BY Maria Fusco in Reviews | 12 MAY 05
Featured in
Issue 91

Circling the Square

M
BY Maria Fusco in Reviews | 12 MAY 05

If, as Louis Althusser suggested, the future really does last a long time, then how better to secure longevity than by sealing important messages into recognizable forms that could easily endure? ‘Circling the Square’ is a peculiar exhibition, presenting as it does a solidified moment of revolutionary activity. The best pieces really do transcend their medium, while relying on the form’s very domesticity for their propagation and survival. In this, they pre-empt Stuart Pugh’s concept of ‘total design’, in which the creative and practical processes of production are a truly integrated experience.
Under the leadership of Sergei Chekhonin, St Petersburg’s Imperial Porcelain Factory (renamed the Lomonosov Porcelain Factory in 1925) recruited scores of artists, designers and artisans in the years following the 1917 revolution to create from stocks of blank porcelain new ceramic forms that would combine Agit-prop sensibilities with the Suprematists’ touch for deconstructed geometry to produce pro-revolutionary propaganda. This exhibition included a selection of 300 or so pieces from the factory’s own collection, covering a period from 1918 to the mid-1930s and ranging from the simply decorative to the insidiously sublime.
An excellent example of the spirit of the exhibition is Dish: Newspapers, a serving plate depicting a carefully chosen anthology of journals and newspapers in circulation in Petrograd in the early 1920s. Pravda (Truth), Trud (Labour), Krasny komandir (Red Commander) and Zhizn iskusstva (The Life of Art), configured in a swirling Busby Berkeley-style flurry, are drawn in such tiny detail as to include the design, titles, banner headlines and price of each publication. It forms a lasting record of a city’s reading habits at a given epoch, graphically demonstrating the message from another plate on show, that ‘Without books there is no knowledge’.

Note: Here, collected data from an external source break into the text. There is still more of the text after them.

DFT results

| compound | space group | method | mean As-site bond distance (CN = 6) [Å] |
|---|---|---|---|
| Bi₂As₄SeTe₈ | Cm, #8 | r²SCAN+D3(BJ) | 2.913 |
| Ge₂As₂STe₄ | Cm, #8 | PBE | 2.968 |
| Ge2As2S2Te3 | Cm | r2SCAN | 2.932 |
| AsSbSTe₂ | Cm, #8 | PBEsol | 2.833 |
{"formula": "VPtSe₄ (vanadium platinum selenide)", "sg": "P2/m", "case": "at p = 1 GPa", "xc": "r2SCAN+rVV10", "calculated E_g [eV]": 0.00}
{"formula": "InPS4", "sg": "I-4", "xc": "GW (G₀W₀@PBE)", "calculated E_g [eV]": 3.52, "lab value": "band gap 3.44 eV"}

When interstitial H in amorphous InGaZnO4 (cooled at 270 K/ps) (168-atom sample no. 7) is calculated with HISS + transition-state theory with r²SCAN prefactors (remark: a learned potential made the glass; the activation energy is too high, to judge by measurements), the activation energy of the defect's diffusivity (charge +1, 100 to 400 °C) is 1.39 eV and the log10 of the diffusivity's Arrhenius prefactor in cm²/s (charge +1, 100 to 400 °C) is -0.7.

Computed values

Compound & Symmetry & Method & Result \\
\hline
Sc$_3$Zr$_2$TiN$_6$ & C2/m & r²SCAN & shear modulus of elasticity 177 GPa; modulus of elasticity 425 GPa; Poisson ratio (ν) 0.20; density 5.51 g/cm³; bulk modulus B 239 GPa; universal elastic anisotropy (A$_U$) 0.01 \\
Cs2TlI5 & I4mm & r2SCAN + spin-orbit coupling & valence-band spin splitting 110 meV; valence-band spin-splitting strength α$_v$ 0.72 eV Å; conduction-band spin splitting Δ$_c$ 0.00 meV; conduction-band spin-splitting coefficient α 0.16 eV Å \\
Calculated properties

Ni3Co4Ir in P3m1, (11-20) slab, film 6.3 angstroms in thickness by HSE12s (remark: doubtful: the cells may be in different spin or electronic states, so their differences needn't come from the stated change) -> magnetic moment 1.47 μB per atom
Pt3Fe2 in Fdd2, (100) slab, film 4.6 angstroms in thickness by HSEsol -> magnetic moment 1.61 μB per atom
MgZn2-type Cd2Ca, (10-10) slab, film 5.1 angstroms in thickness by r²SCAN -> mean distance to the nearest neighbour 3.063 Å, distance between the film's outermost nuclei 3.969 Å, shortest distance between two atoms 2.863 Å
InAlAsSb in Pmn21, (100) surface, 10.8 Å film by HSE12 (remark: doubtful: it includes the strain energy of another functional's geometry) -> surface energy 0.53 J/m²
WO3 in R-3c by DD-PBE0 -> calculated band gap 1.79 eV; vs lab value: WO3 (P21/c): band gap = 2.7 eV (indirect)
Zr4As3N in Pm-3m by GGA-PBEsol -> formation energy -0.97 eV per atom
Sc2GeS in R-3m, N_{S}, 1 in every 7 substituted by GGA-PBEsol -> density of states within about 0.4 eV of the Fermi level 0.436 states/eV per atom
CsCl-type PbLi, neutral Pb_{Li}, 32 atoms/cell by r²SCAN+rVV10 -> density of states within about 0.4 eV of the Fermi level 0.317 states/eV per atom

Two of the most astonishing and assured pieces in the show date from 1930. Vase with Battle Scenes and Lyudmila Protopopova’s Service No.5 (Industrial). The tall white vase is decorated with four vignettes of battles, meticulously representing an explosion, advancing cavalry, two soldiers with binoculars beside a blasting tank and a sky full of biplanes. Attempting to transform a familiar form into a piece of radical history, the piece throws up questions about its own function and usage. What could you put in such a vase? What contents would be equal to, or rather fit for, such a container? The somewhat traditionally formed Service No.5 tea set conflates style and political content in a peculiar yet satisfying way. The Suprematists considered the colour white, and therefore white porcelain, to be an ideal base because it expressed weightlessness. This radical potential is graphically displayed in this service, where disembodied pylons, cranes, chains and hoists float around and even off the picture plane, suggesting that their symbolic life is not restricted or even dependent on their porcelain hosts.

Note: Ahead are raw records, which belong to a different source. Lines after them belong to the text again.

Bi<sub>2</sub>Te<sub>3</sub> [Cm] / HSE06+D3(BJ) / theoretical E<sub>gap</sub> 0.72 eV [experiment: Bi2Te3 (rhombohedral, R-3m): band gap 0.14 eV]
Mg<sub>6</sub>MnGa<sub>2</sub> [P-62m] / PBEsol (remark: not the ground state) / theoretical E<sub>gap</sub> 0.00 eV
tetragonal SrHfO<sub>3</sub> [I4/mcm] / MS-B86bl / theoretical E<sub>gap</sub> 4.29 eV [experiment: SrHfO3 (cubic perovskite, Pm-3m): band gap 6.1 eV]
MgLa3Al [Cmcm], (001) surface, 10.9 Å film / HSE12 / theoretical E<sub>gap</sub> 0.00 eV
Ti<sub>3</sub>TaMn<sub>2</sub>(101) [P4/mmm], 11.3 Å thick / r²SCAN / theoretical E<sub>gap</sub> 0.00 eV
TaGe(001) [P2<sub>1</sub>3], 7.6 Å thick / HSE06 / theoretical E<sub>gap</sub> 0.00 eV
Pt<sub>3</sub>O<sub>4</sub>(111) [Pm-3n], 6.4 Å thick / SOGGA / theoretical E<sub>gap</sub> 0.00 eV
Cs<sub>3</sub>AuGe<sub>4</sub>(100) [Pmmn], 7.1 Å thick / HSE06 / theoretical E<sub>gap</sub> 1.12 eV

Simulation summary

| formula | space group | system | functional | remark | result |
|---|---|---|---|---|---|
| Ga2Al2AsP3 | Fmm2 | +1% uniaxial strain along [010] | PBEsol+D3(BJ) | - | hole effective mass (harmonic mean over directions) 0.244 m_e |
| cubic lead(II) titanate | Pm-3m, no. 221 | optimized from Pm-3m input geometry | PBEsol | - | calculated energy band gap 1.6 eV |
| Mn2ZnAl | P4/mmm | - | PET-OMat-S (machine-learned potential) | - | mean atomic volume 13 A^3/atom |
| KCuHgI₄ | P222, no. 16 | - | PBE | - | mean atomic volume 48 A^3/atom |
| ordered Sn₀.₂₅Si₀.₇₅ | R3m, no. 160 | +1.5% strain applied along the [0001] axis | PBEsol | - | avg. transverse strain εT -0.303 % |
| Ta₂Al₃C₄ | P6₃/mmc, no. 194 | -1% strain applied along the [1-100] axis | r2SCAN | - | lattice parameter a 3.260 Å; c 21.55 Å; volumetric mass density 8.167 g/cm³; mean nearest-neighbour distance 2.042 Å; shortest bond length from Ta to its first coordination sphere 2.197 Å; longest Ta bond length in the first coordination shell 2.450 Å |
| SnGeSi₁₀ | Cm, no. 8 | biaxial ε∥ = -3.6%, (010) plane | MACE-MPA-0 (machine-learned potential) | - | mean atomic volume 21 A^3/atom |
| ordered ZnBr₁.₅I₀.₅ | P-6m2, no. 187 | - | LDA | - | volumetric mass density 4.851 g/cm³; mean nearest-neighbour distance 2.525 Å; lattice parameter a 4.374 Å; c 10.28 Å; mean distance between the zinc site and the 5 closest atoms 2.543 Å |
| cotunnite-type barium dihydride | - | - | PBEsol | - | min. optical phonon freq. at Γ (imag. as negative) 59.90 cm⁻¹; relative permittivity εr (electronic contribution, averaged over directions) 4.586 |
| Fe₄Co | I4/mmm, no. 139 | - | PBE | - | mean atomic volume 12 A^3/atom |
| ordered In₀.₅Ga₀.₅Te | I222, no. 23 | - | PBEsol | doubtful: the gap is so narrow that the bands may be crossed or inverted | calculated energy band gap 0.0 eV |
| ordered CuZnAs₀.₂₅P₀.₇₅ | P-43m, no. 215 | biaxial ε∥ = +1.5%, (001) plane | LDA | doubtful | energy difference ΔE with respect to the unstrained lattice 1.643 meV per atom |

P. Novitski’s hope that ‘with the methods of applied art we will bring about the active ideological class war, we will renew life, increase the quality of industrial production and improve the taste of the working classes’ was not a reality for the work produced in the Lomonosov Factory. The labour-intensive production process meant that the works were too expensive for ordinary people to afford, so over 90 per cent of its output was exported to foreign markets in cities such as London, Paris, Stockholm and Venice. The obvious strategic purpose of this was that the political messages fired into their surfaces were easily transportable, meaning that Lenin’s pro-revolutionary propaganda reached a potential audience that was international rather than just domestic. This is the real value of ‘Circling the Square’ – its biscuit plates, cups, saucers, milk jugs and vases combine to form not mere dinner services or tea sets but rather, as Julia Kristeva might have it, an active socio-cultural ensemble.